Problems and tasks:
a) Using the text on Mara-prophet, answer these questions briefly.
(i) Which database is currently supported for integrating the historical time series and forecasts?
(ii) Which two columns are the primary keys of the user-specified table?
(iii) What data type does the forecast_ts column have?
b) Check each statement against the text on Mara-prophet. Reply yes if it agrees and no if it does not, and quote the words that decide it.
(i) Each metric has to be kept in a table of its own.
(ii) The component analysis covers holiday effects.
(iii) The metric_value column can hold only historical values.

Quoted passage:
== Segment start ==

A lightweight framework for producing, integrating and historizing Facebook-prophet forecasts for time series data in Mara.
Mara-prophet provides a framework for:
- Producing, validating and historizing Facebook prophet's models and forecasts
- On demand database integration (currently PostgreSQL only) of the historical time series and forecasts for ease of ETL and further reporting processing
- Analysis results' visualizations as standalone KPI charts using the mara-page module
- Time series component analysis containing trend, yearly/weekly seasonality and holiday effects
The historical time series and the resulting data are stored in a user-specified table, structured as:
metric_date DATE, -- Date of current's metric value
metric_name TEXT, -- Name of the current metric
metric_value DOUBLE PRECISION, -- Metric's value (historical or forecasted) with respect to the metric_date
lower_ci DOUBLE PRECISION, -- Lower confidence interval forecasted value
upper_ci DOUBLE PRECISION -- Upper confidence interval forecasted value
Primary Keys: metric_date, metric_name
Multiple metrics and their respective forecasts can be integrated in the same table.
Mara prophet comes packed with a default visualization of the historical and forecasting data along with a component analysis.
Both highlighted in an auto-migrated python Flask
view by using the mara-page module,
for ease of integration in Mara-applications.
An example of this view is highlighted below:
Basic configurations are provided for ease of Mara integration, with data and fitted models stored in a PostgreSQL database, on demand, by using the mara-db module and structured as:
id INTEGER,
metric_name TEXT,
forecast_ts TIMESTAMP, -- Forecast timestamp
forecasts_df BYTEA, -- Serialized forecasts' dataframe (pandas)

== Segment end ==

Source material:
== Segment start ==

Calculated properties

Compound, Symmetry, Case, Functional, Result, expt.
wurtzite boron phosphide, P6₃mc, -3.6% [0001] uniaxial strain, SOGGA11, frequency of the lowest Γ-point optical mode (negative values denote imaginary frequencies) 186.9 cm-1; average high-frequency dielectric constant 9.474; zero-frequency electronic refractive index (directional average) 3.078; birefringence Δn (ne − no) 0.013, "unstrained BP (F-43m): refractive index 2.98 (single crystal, Brewster angle at 778 nm); unstrained BP (zincblende, F-43m): electronic permittivity 8.6"
Ga₂LuGe₂, I4/mmm, at the lattice parameters of LaGa₂Ge₂, r2SCAN meta-GGA, ρλ along the c-axis 25.86 10⁻¹⁶ Ω m², -
SnCo₂Y, I4/mmm, at the lattice parameters of YRh₂Sn, r2SCAN meta-GGA, DOS within ~0.2 eV of EF 1.040 states/eV per atom; average Fermi velocity 2.525 10⁵ m/s; spin polarization ratio near the Fermi energy -60.65 %; maximum spin magnetic moment on a single atom 1.555 μB, -
LaCuPt2Zn2, Cccm, -, SevenNet-0 (machine-learned potential), polycrystalline shear modulus in the Voigt-Reuss-Hill approximation 32.01 GPa; E_Hill 88.73 GPa; highest Γ-point phonon frequency of the simulation cell 239.8 cm-1; Poisson's ratio (Hill) 0.386; longitudinal sound speed in the polycrystalline material 3.923 km/s; polycrystalline transverse sound velocity 1.690 km/s, -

First-principles data

Within HSE06, TiIr (P4/mmm) (+1.6% uniaxial strain along [110], other dimensions held) is found to have a calculated bandgap of 0.00 eV. When unstrained TiIr (phase not stated) is measured, the band gap is 0 eV (a metal, no gap).
Fe1 Mo1 Ti6 (I4/mmm) (+1.5% uniaxial strain along [001]) was studied in rMS-RPBEl, where its calculated bandgap equals 0.00 eV.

== Segment end ==

Solutions to each task:
a)
(i) PostgreSQL
(ii) metric_date and metric_name
(iii) TIMESTAMP

b)
(i) No: "Multiple metrics and their respective forecasts can be integrated in the same table."
(ii) Yes: "Time series component analysis containing trend, yearly/weekly seasonality and holiday effects"
(iii) No: "Metric's value (historical or forecasted)"